NeurIPS'20 | BRP-NAS: Prediction-based NAS using GCNs
Abstract
The authors proposed BRP-NAS, an efficient hardware-aware NAS enabled by an accurate performance (latency and accuracy) predictor based on graph convolutional network (GCN). The BRP-NAS uses the binary relations of models and an iterative data selection strategy to improve the sample selection. In addition, they also released LatBench - a latency dataset of NAS-Bench-201 models running on abroad range of devices.
Background & Motivation
The performance of a neural network is captured by several metrics, such as accuracy, latency, and energy consumption. Because measuring performance metrics is expensive both in terms of time and computation, interest in predicting them has surged since neural architecture search was introduced.
For the latency prediction, most works rely on a proxy metric (e.g. FLOPS or model size) which is fast but inaccurate. More recently, layer-wise predictors have been proposed which effectively sum up the latencies of individual neural network layers. While being more accurate than the proxy, layer-wise predictors have a significant drawback: they do not capture the complexities of multiple layers executing on real hardware.
Most previous approaches which want to find the most accurate model that satisfies a strict latency constraint (e.g., for real-time applications) are limited entirely by the quality of latency estimation. Therefore, having a good latency predictor is significant.
Also, finding a good accuracy predictor is also important.
The goal of this paper is to find a solution to make the sample efficiency higher.
Contributions
- Latency prediction
- Accuracy prediction
- Towards reproducible research: latency benchmark
Approaches
Latency Prediction
The latency predictor uses 4 layers GCN, with 600 hidden units in each layer, followed by a fully connected layer that generates a scalar prediction of the latency. The input of GCN is the adjacency matrix (asymmetric as the computation flow is represented as a directed graph) and a feature matrix (one-hot encoding).
Accuracy Prediction
Transfer learning from latency predictors to improve accuracy predictors
The idea is that these GCN-based predictors for latency, accuracy and FLOPS have the same input representation. A trained GCN (e.g., for latency prediction) captures features of a model that are also useful for a similar GCN trained to predict a different metric (e.g., accuracy).
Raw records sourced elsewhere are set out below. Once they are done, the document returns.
We ran DFT (r2SCAN) on AlC2TiV2 (space group #194) and found that its cell volume per atom is 11.3 Å3/atom.
When beta-arsenic telluride (+1.6% strain applied along the [0001] axis) is calculated with HSE06+D3, the calculated minimum vertical band gap is 0.519 eV. In the lab, unstrained As2Te3 (C2/m) shows a band gap of 1.0 eV (298 K).
When tetragonal LaVO4 (space group I41/amd) is calculated with DFT (r2SCAN) (remark: doubtful), the direction-averaged hole mass mh (harmonic mean) is 1.566 mₑ.
When B2 HfIr (space group #221) is calculated with DFT (r2SCAN), the D_calc is 17.72 g/cc, the mean nearest-neighbor separation is 2.826 Å, the unit-cell edge length a is 3.263 Å and the average of the 8 shortest interatomic distances from the Hf site is 2.826 Å. Experimentally, it has a = 3.21 Å (CsCl type).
Computed values

With optB88-vdW//rev-vdW-DF2, we obtain for Zn(C₂H₅)(hexafluoroacetylacetonate) adsorbed on Cu(111) (hfac: hexafluoroacetylacetonate) (remark: the same calculation in rev-vdW-DF2 missed its lab check on binding energies) a harmonic ΔG_ads at 200 °C, 10 Pa of 0.00 eV, a harmonic ΔG_ads at 300 °C, 10 Pa of 0.28 eV and a harmonic ΔG_ads at 400 °C, 10 Pa of 0.56 eV.
With RPBE//rev-vdW-DF2, we obtain for TaBr₄ on Si-terminated TaSi₂(10-12) (remark: the same calculation in rev-vdW-DF2 missed its lab check on binding energies) a harmonic ΔG_ads at 200 °C, 10 Pa of 0.07 eV, a harmonic ΔG_ads at 300 °C, 10 Pa of 0.36 eV and a harmonic ΔG_ads at 400 °C, 10 Pa of 0.65 eV.
Calculations on CH₃CHNCH₃ on the Al/Sc-terminated (111) surface of Al₃Sc with optB88-vdW//rev-vdW-DF2 (remark: the same calculation in rev-vdW-DF2 missed its lab check on binding energies) yield a harmonic ΔG_ads at 200 °C, 10 Pa of -0.44 eV, a harmonic ΔG_ads at 300 °C, 10 Pa of -0.15 eV and a harmonic ΔG_ads at 400 °C, 10 Pa of 0.13 eV.
Calculations on Al(Me-amd)(C2H5)2 adsorbed on Al-terminated θ-CuAl2(001) (Me-amd: N,N'-dimethylacetamidinate) with rev-vdW-DF2 (remark: this method missed its lab check on binding energies) yield a harmonic ΔG_ads at 200 °C, 10 Pa of -0.04 eV, a harmonic ΔG_ads at 300 °C, 10 Pa of 0.32 eV and a harmonic ΔG_ads at 400 °C, 10 Pa of 0.68 eV.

Therefore, we just need to initialize the weights of an accuracy predictor with those from a latency/FLOPS predictor. Then train the predictor using the validation accuracy of CIFAR-100 dataset.
Observations
The authors proposed a new predictor-based NAS according to the following observations:
- Accuracy prediction is not necessarily required to produce faithful estimates (in the absolute sense) as long as the predicted accuracy preserves the ranking of the models;
- Any antisymmetric, transitive and connex binary relation produces a linear ordering of its domain, implying that NAS could be solved by learning binary relations, where $O(n^2)$ training samples can be used from $n measurements;
- Accurately predicting the rankings of top candidates is the most important.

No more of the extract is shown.